Apple is currently embroiled in a lawsuit with Amazon over the latter’s use of the phrase ‘app store’ in connection with the Amazon App Store. Apple’s suit accuses the online retailing giant of both trademark infringement and unfair competition while Amazon asserts that term ‘app store’ is a generic phrase that doesn’t warrant trademark protection.
What’s interesting, though, is that the original trademark for ‘app store’ didn’t belong to Apple but rather to Salesforce, the San Francisco based cloud computing company that specializes in enterprise software.
So what gives Apple the right to not only use ‘app store’ in its products but to sue others from doing the same?
In a fascinating interview, Salesforce CEO Marc Benioff explains that he gave Steve Jobs the ‘app store’ trademark as a gift to repay Jobs for some tremendous business advice he received from the Apple CEO a few years prior.

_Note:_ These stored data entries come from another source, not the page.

{"compound": "La₄Sn₂O", "space_group": "I4/mmm", "method": "r2SCAN", "net spin moment [μ_B/atom]": 0.22}
{"compound": "G-phase Hf₆Co₁₆Si₇", "method": "r2SCAN", "net spin moment [μ_B/atom]": 0.00}
{"compound": "NaCrO(AsO₄)", "space_group": "C2/c", "method": "r2SCAN+U", "remark": "the magnetic order is undecided", "net spin moment [μ_B/atom]": 0.25}
{"compound": "La₄TaN₅", "space_group": "I4/m", "method": "r2SCAN", "net spin moment [μ_B/atom]": 0.00}
{"compound": "PrSeBr", "space_group": "P2₁/c", "method": "r2SCAN+rVV10", "remark": "4f moments left out", "net spin moment [μ_B/atom]": 0.00}
{"compound": "α-MnB₂O₄", "method": "r2SCAN+U", "net spin moment [μ_B/atom]": 0.00}
{"compound": "marcasite-type ruthenium dinitride", "method": "r2SCAN", "net spin moment [μ_B/atom]": 0.00}
{"compound": "chalcopyrite copper gallium disulfide", "method": "r2SCAN+rVV10", "net spin moment [μ_B/atom]": 0.00}
{"compound": "SrAu2SiSe4", "space_group": "I222", "method": "r2SCAN+rVV10", "net spin moment [μ_B/atom]": 0.00}
{"compound": "Si3As4", "space_group": "P-43m", "method": "r2SCAN+rVV10", "net spin moment [μ_B/atom]": 0.00}
{"compound": "TlCuSe₂", "space_group": "I4̄2d", "method": "r2SCAN+rVV10", "net spin moment [μ_B/atom]": 0.00}
{"compound": "LaCO", "space_group": "C2/m", "method": "r2SCAN+rVV10", "net spin moment [μ_B/atom]": 0.00}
Calculated properties

Sr<sub>2</sub>Mg<sub>2</sub>Ag<sub>3</sub>AuZn<sub>2</sub> [C2] by DFT-PBEsol → mean distance from Ag to its 5 nearest neighbours 2.795 Å, mean distance from Au to its 5 nearest neighbours 2.769 Å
Calculated properties

crystal & space group & functional & volume [Å³/atom] \\
\hline
LaCu$_2$Ge$_2$ & I4/mmm, #139 & LDA+U & 17.2 \\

* GeN in Pnnm: LDA (remark: doubtful) average high-frequency dielectric constant 6.779, static refractive index n(0) averaged over directions 2.604
* Ba3SrSSe3 in Pmmm: GGA-PBEsol average high-frequency dielectric constant 5.362, static refractive index n(0) averaged over directions 2.316
* KAl2BiO6 in No. 146, at 8 GPa: r2SCAN+D3(BJ) (remark: doubtful) average high-frequency dielectric constant 5.347, static refractive index n(0) averaged over directions 2.312
* CsBrF2 in No. 194: r²SCAN average high-frequency dielectric constant 2.123, static refractive index n(0) averaged over directions 1.457, double refraction (ne − no) 0.179
* YScO4 in Cm, +2% biaxial strain in the (010) plane, other dimensions held: r2SCAN+D3(BJ)-ATM average high-frequency dielectric constant 4.179, static refractive index n(0) averaged over directions 2.044
* ordered AlP0.6Sb0.4 in No. 160: r2SCAN+D3(BJ) (remark: doubtful) average high-frequency dielectric constant 8.557, static refractive index n(0) averaged over directions 2.925
* Ga3AlPAs3 in No. 25, (001) biaxial strain, ε = +1.5%: r²SCAN (remark: doubtful) average high-frequency dielectric constant 10.30, static refractive index n(0) averaged over directions 3.210
* Cs2KRbAu4Se4 in No. 44, [100] axis strained uniaxially by -1%: GGA-PBEsol average high-frequency dielectric constant 4.927, static refractive index n(0) averaged over directions 2.220
* CsKAgSb in P21/m: r²SCAN average high-frequency dielectric constant 6.306, static refractive index n(0) averaged over directions 2.511
* ordered Mg0.5Cd0.5O in No. 122: GGA-PBEsol (remark: doubtful) average high-frequency dielectric constant 4.419, static refractive index n(0) averaged over directions 2.102
* K2TiTeO6 in No. 225, lattice fixed to that of K2HfTeO6: GGA-PBEsol (remark: doubtful) average high-frequency dielectric constant 5.907, static refractive index n(0) averaged over directions 2.430
* Sc2Se3 in Fddd: r²SCAN (remark: doubtful) average high-frequency dielectric constant 8.378, static refractive index n(0) averaged over directions 2.894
Computed values

At the PBEsol level, Ni substituting for Fe (4-fold site) in magnetite (Fe3O4) (space group Fd-3m) (1 in 12) shows a lattice constant a of 8.247 Å, a mean distance from the doped site to its 4 nearest neighbours of 1.868 Å and a change in volume per atom of -0.726 %.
Calculated properties

A neutral interstitial H atom in intermetallic CrCo₄ in C2/m, #12 (30-site supercell) was studied in DFT-PBEsol (remark: doubtful: it relaxed to a cell whose proportions differ from the given one's by over 8%), where its density of states within about 0.4 eV of the Fermi energy equals 1.392 states/eV per atom, its DOS spin polarization near EF equals -18.20 %, its M_tot per cell equals 19.85 μB and its maximum local spin moment equals 1.098 μB.

Within DFT-PBEsol, La substituting for Ba in Ba2NiOsO6 in Fm-3m (1 in 8) is found to have a density of states within about 0.4 eV of the Fermi energy of 0.464 states/eV per atom, a DOS spin polarization near EF of 41.43 %, a M_tot per cell of 16.37 μB and a maximum local spin moment of 1.623 μB.

A neutral missing Ir atom in intermetallic La₈Ir₃PdAu₄ in R-3m, #166 (32-site supercell) was studied in vdW-DF-C09, where its density of states within about 0.4 eV of the Fermi energy equals 0.657 states/eV per atom.

Within HSE12s, a neutral P antisite on the As site (site 1 of 2) in Y₈As₄PSe₃ in R-3m, #166 (32-site supercell) is found to have a density of states within about 0.4 eV of the Fermi energy of 0.258 states/eV per atom.

Within HSE12, a substitutional Ta impurity at the vanadium site in tetragonal spinel ZnV₂O₄ (1 out of 8) (remark: not the ground state) is found to have a density of states within about 0.4 eV of the Fermi energy of 0.064 states/eV per atom, a DOS spin polarization near EF of 99.97 %, a M_tot per cell of 16 μB and a maximum local spin moment of 2.316 μB.

A neutral C interstitial in W3MoCu2Al10 in P4/mmm (32-atom cell) was studied in DFT-PBEsol, where its density of states within about 0.4 eV of the Fermi energy equals 0.252 states/eV per atom.

Within vdW-DF-cx, a substitutional Mn impurity at the Ni site (site 2 of 2) in intermetallic PtNi₂CuAl₄ in Pmmm, #47 (1 out of 8) is found to have a density of states within about 0.4 eV of the Fermi energy of 0.353 states/eV per atom.

A neutral interstitial H atom in intermetallic Ba₂YAg₃Bi₄ in P-4m2, #115 (30-site supercell) was studied in HSE03, where its density of states within about 0.4 eV of the Fermi energy equals 0.275 states/eV per atom.

A substitutional C impurity at the O site (6-fold site) in strontium copper oxide (SrCu₂O₃) in Cmmm, #65 (8.33% C-doped) was studied in hybrid DFT (HSE06), where its density of states within about 0.4 eV of the Fermi energy equals 0.242 states/eV per atom.

Within HSE03, a substitutional Zn impurity at the Mn site (next to 2 Ir and 10 Mn) in intermetallic Mn₅Ir in P-62m, #189 (1 out of 30) is found to have a density of states within about 0.4 eV of the Fermi energy of 0.920 states/eV per atom.

Within hybrid DFT (HSE06), Y₈GeAs₄S₃ in R-3m, #166 is found to have a density of states within about 0.4 eV of the Fermi energy of 0.199 states/eV per atom.

Within HSEsol, a substitutional Rb impurity at the Sr site in strontium copper oxide (SrCuO₂) in Cmcm, #63 (25% Rb-doped) is found to have a density of states within about 0.4 eV of the Fermi energy of 0.130 states/eV per atom.

Within DFT (LDA), a neutral Zn-on-Zr antisite in Zr2Zn3 in P4/mbm (30-atom cell) is found to have a density of states within about 0.4 eV of the Fermi energy of 0.605 states/eV per atom.

Mo2V2S3Se5 in P3m1 was studied in r2SCAN+D3(BJ), where its density of states within about 0.4 eV of the Fermi energy equals 0.204 states/eV per atom, its DOS spin polarization near EF equals -18.07 % and its maximum local spin moment equals 1.084 μB.

Within rev-vdW-DF2, a neutral interstitial H atom in scandium niobium oxide (Sc₆NbO₁₂) in R-3, #148 (38-site supercell) is found to have a density of states within about 0.4 eV of the Fermi energy of 0.496 states/eV per atom.

intermetallic Sc₅In₂Al in I4/mmm, #139 was studied in DFT (r2SCAN), where its density of states within about 0.4 eV of the Fermi energy equals 1.082 states/eV per atom.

Simulation summary

We ran r²SCAN on orthorhombic Ti-Mo compound Ti3Mo [Immm] and found that its density of states within about 0.2 eV of the Fermi energy is 1.195 states/eV per atom and its average Fermi velocity is 2.804 10⁵ m/s.
We ran GGA-PBEsol on tetragonal Fr2K2OCl2 [I4/mmm] and found that its lowest q = 0 optical phonon frequency ν_opt (minus sign if imaginary) is 27.51 1/cm.
When orthorhombic Pt-Au compound Pt5Au [Cmmm] is calculated with MACE-MPA-0 (machine-learned potential) (remark: without LO-TO splitting), the highest phonon wavenumber at q = 0 (without LO–TO splitting) is 167 1/cm.
When tetragonal Ca-Ag-Cu compound CaAgCu [P4/nmm] is calculated with GGA-PBEsol, the (ρλ)_c is 32.46 10⁻¹⁶ Ω m².
When SrY2F8 [C2/m] is calculated with r²SCAN, the formation energy is -4.42 eV/atom.
When hexagonal Sc5C3N [P63mc] is calculated with GGA-PBEsol, the average volume per atom is 15.2 Å3/atom.
When hexagonal YScCO [P63mc] (on the lattice of YAlCO) is calculated with GGA-PBEsol (remark: without LO-TO splitting), the highest phonon wavenumber at q = 0 (without LO–TO splitting) is 742 1/cm.
When trigonal lithium metaniobate (-1% biaxial strain in the (11-20) plane) is calculated with r²SCAN (remark: without LO-TO splitting), the highest phonon wavenumber at q = 0 (without LO–TO splitting) is 894 1/cm. When unstrained LiNbO3 (R-3) is measured, the highest zone-centre phonon is 738 cm⁻¹ (powder, Raman scattering).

formula	space group	system	functional	average DOS within approximately ±0.4 eV of the Fermi level [states/eV per atom]
As3 W2	No. 12	substitutional Ir on the W site (8-fold site), sublattice concentration 1/12	vdW-DF2	0.390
Calculated properties

At the hybrid DFT (HSE06) level, Ag2HgGeS4 (space group I-42m) (-2% biaxial strain in the (001) plane) (remark: without LO-TO splitting) shows a highest-frequency Γ mode without LO–TO splitting of 393 cm⁻¹.

At the PET-OMAD-S (machine-learned potential) level, SnPtS3Se (space group C2/m) (remark: without LO-TO splitting) shows a highest-frequency Γ mode without LO–TO splitting of 319 cm⁻¹.

At the SOGGA level, Mg3Zn2Sn (space group P4/mmm) (remark: without LO-TO splitting) shows a highest-frequency Γ mode without LO–TO splitting of 237 cm⁻¹.

According to hybrid DFT (HSE06), ScInZr2C4 (space group Cmmm) (remark: without LO-TO splitting) has a highest-frequency Γ mode without LO–TO splitting of 646 cm⁻¹.

At the DFT (r2SCAN) level, ZnZrIrNi (space group F-43m) (in the MgZrIrNi lattice) (remark: without LO-TO splitting) shows a highest-frequency Γ mode without LO–TO splitting of 199 cm⁻¹.

According to DFT (r2SCAN), Zn4OTe3 (space group P-43m) (-1.5% (001) biaxial strain) (remark: without LO-TO splitting) has a highest-frequency Γ mode without LO–TO splitting of 344 cm⁻¹.

According to PET-OMat-S (machine-learned potential), AgMgInS3 (space group Cm) (remark: without LO-TO splitting) has a highest-frequency Γ mode without LO–TO splitting of 349 cm⁻¹.

At the DFT (r2SCAN) level, iron(II) pyrophosphate (space group C2/m) (remark: doubtful: the run may have ended in a false, metastable or unconverged electronic or spin state; without LO-TO splitting) shows a highest-frequency Γ mode without LO–TO splitting of 1154 cm⁻¹.

At the DFT-PBEsol level, In3GaAl2Sb6 (space group Pmm2) (remark: without LO-TO splitting) shows a highest-frequency Γ mode without LO–TO splitting of 302 cm⁻¹.

At the PET-OMAD-S (machine-learned potential) level, SrFe2PAs (space group I4mm) (remark: without LO-TO splitting) shows a highest-frequency Γ mode without LO–TO splitting of 414 cm⁻¹.

According to optB88-vdW, ScAuS2 (space group P3m1) (remark: without LO-TO splitting) has a highest-frequency Γ mode without LO–TO splitting of 372 cm⁻¹.

At the rVV10 level, IO2F (space group Cc) (remark: without LO-TO splitting) shows a highest-frequency Γ mode without LO–TO splitting of 816 cm⁻¹.

At the r²SCAN+D3(BJ) level, Sc2HfN2 (space group R-3m) (remark: without LO-TO splitting) shows a highest-frequency Γ mode without LO–TO splitting of 520 cm⁻¹.

According to hybrid DFT (HSE06), TaW5 (space group Cmmm) (remark: without LO-TO splitting) has a highest-frequency Γ mode without LO–TO splitting of 230 cm⁻¹.

According to PET-OMat-S+D3(BJ) (machine-learned potential), ScInS3 (space group P21/m) (remark: without LO-TO splitting) has a highest-frequency Γ mode without LO–TO splitting of 363 cm⁻¹.

According to DFT (r2SCAN), BaZrN2 (space group P4/nmm) (remark: without LO-TO splitting) has a highest-frequency Γ mode without LO–TO splitting of 713 cm⁻¹.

{"compound": "ordered Ta₀.₂₅Nb₀.₇₅C", "space_group": "Pm3̄m", "system": "neutral C-site vacancy (next to 4 Nb and 2 Ta), vs. pure elements, 32 atoms/cell", "method": "SevenNet-0 (machine-learned potential)", "energy of formation [eV]": 0.26}
{"compound": "ScZrTiAl intermetallic", "space_group": "P4/nmm", "system": "neutral Zr-site vacancy, vs. pure elements, 32 atoms/cell", "method": "r2SCAN+SOC", "energy of formation [eV]": 2.72}
{"compound": "ordered Hf₀.₇₅Zr₀.₂₅O₂", "space_group": "C2/m", "system": "neutral O-site vacancy (site 1 of 3), vs. pure elements, 36 atoms/cell", "method": "GGA-PBEsol", "remark": "doubtful: two programs disagree under PBEsol", "energy of formation [eV]": 6.91}
{"compound": "Cd7SnS2Se6", "space_group": "P1", "system": "neutral Se-on-S antisite (next to 6 Cd), 32-atom cell, from the pure elements", "method": "PET-OMAD-S (machine-learned potential)", "energy of formation [eV]": 0.13}
{"compound": "CaYPd₆ intermetallic", "space_group": "P6̄m2", "system": "neutral Y self-interstitial, vs. pure elements, 24 atoms/cell", "method": "r²SCAN", "remark": "doubtful: the cell, or its vacuum, may be too small for this result", "energy of formation [eV]": 1.78}
{"compound": "Pt₂CuAl intermetallic", "space_group": "P4/mmm", "system": "neutral He interstitial, vs. pure elements, 32 atoms/cell", "method": "BEEF-vdW", "remark": "doubtful: it includes the strain energy of another functional's geometry", "energy of formation [eV]": 4.73}
{"compound": "Ca₃Mg₃In₂ intermetallic", "space_group": "P6̄2m", "system": "neutral Mg on the In site, vs. pure elements, 24 atoms/cell", "method": "PET-OMAD-S (machine-learned potential)", "energy of formation [eV]": 0.91}
{"compound": "Y₃VPd₁₂ intermetallic", "space_group": "P4/mmm", "system": "neutral Pd-site vacancy (site 1 of 5), vs. pure elements, 32 atoms/cell", "method": "r²SCAN", "energy of formation [eV]": 1.70}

DFT results

Task: estimate the r2SCAN result for GdZr2B6 (P63/mmc).
Answer: maximum atomic magnetic moment μ_max 6.95 μB, μ_0M_s 0.83 T, magnitude of the spin polarisation P at the Fermi energy 1 % and energy change from FM to the most stable non-FM ordering 1 meV per magnetic atom

Task: estimate the r2SCAN result for Pr2CoAlO6 (P2/c) (remark: 4f levels left out).
Answer: theoretical minimum vertical gap between the valence and conduction bands 1.06 eV

Q: What does r²SCAN+rVV10 give for Mg3I2Cl4 (C2/m)?
A: The density is 3.18 g/cm3, the decomposition energy (negative if stable) is 21 meV/atom and the cohesive energy is 3.38 eV per atom.

Q: What does RPBE give for K2AgF6 (C2/m) (compare: mixture)?
A: The volume V from the Hammer–Hansen–Nørskov functional (RPBE) is 21.43 Å³/atom, the E_form (GGA-RPBE) is -1.771 eV per atom and the RPBE max. site moment is 0.33 μB.

Q: What does r2SCAN give for Sc3ReAu2 (P-3m1)?
A: The heat of formation is -0.55 eV per atom.

Task: estimate the r2SCAN result for Sr2NiIr3 (P63/mmc).
Answer: theoretical band gap 0.00 eV

Q: What does r2SCAN give for NaAuCl2 (I4/mcm)?
A: The density is 4.86 g/cm3, the decomposition energy (negative if stable) is 128 meV/atom and the cohesive energy is 2.85 eV per atom.

Task: estimate the r2SCAN result for TaVW2 (Fm-3m).
Answer: density 15.89 g/cm3, cohesive energy 7.18 eV per atom and electronic density of states at the Fermi level N(EF) 0.81 per eV per atom

Q: What does GW (G₀W₀@r²SCAN) give for NaOCN (R3m) (start: r²SCAN)?
A: The theoretical band gap is 8.25 eV.

Q: What does r2SCAN give for LaPtAl3 (I4mm)?
A: The V/N is 20.4 Å³/atom.

Task: estimate the spin-polarised G₀W₀@r²SCAN (with PBEsol+U's spin-orbit coupling added) result for LiMnCrO4 (Imma) (start: r²SCAN).
Answer: r2SCAN+G0W0 band gap with SOC 2.09 eV, splitting between majority- and minority-spin CBMs in r²SCAN-based G0W0 with spin-orbit interaction 0.00 eV and energy of the lowest unoccupied d level above the conduction band minimum (G0W0 on r2SCAN, with SOC) 0.00 eV

Q: What does r2SCAN give for Sc2PdPt2 (Ama2)?
A: The heat of formation is -1.13 eV per atom.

He has probably given me more help and more advice than just about anybody. And when I get in trouble and I kinda get lost in my own vision, I’ve been fortunate to be able to go and see him and he’s been willing to show me the future a couple times where I think I lost teh forrest for the trees.
Benioff’s prime example dates back to 2003 when he along with a number of Salesforce executives went down to Cupertino to talk to Jobs.
Jobs told Benioff and co that they had a fantastic enterprise app but advised them to build an ecosystem. So Beinoff and co went back to Salesforce HQ and, following Jobs’ advice, built a whole technology called ‘app store’ which enabled users to buy apps and run them in Salesforce. The initiative was dubbed app exchange, but Benioff liked the ‘app store’ phrase so much that the company acquired the domain and the URL.
A few years later, Beinoff was in attendance when Jobs introduced the iTunes App Store. Following the presentation, Beinoff went up to Jobs and told him, “I have a gift for you. I’m going to give you the trademark and the URL because of the help you gave me in 2003.”
Notably, Beinoff had previously worked at Apple during the Summer of 1984 as a programmer where he recounts Jobs having a profound influence on him.
“That summer,” Beinoff explained, “I discovered it was possible for an entrepreneur to encourage revolutionary ideas.”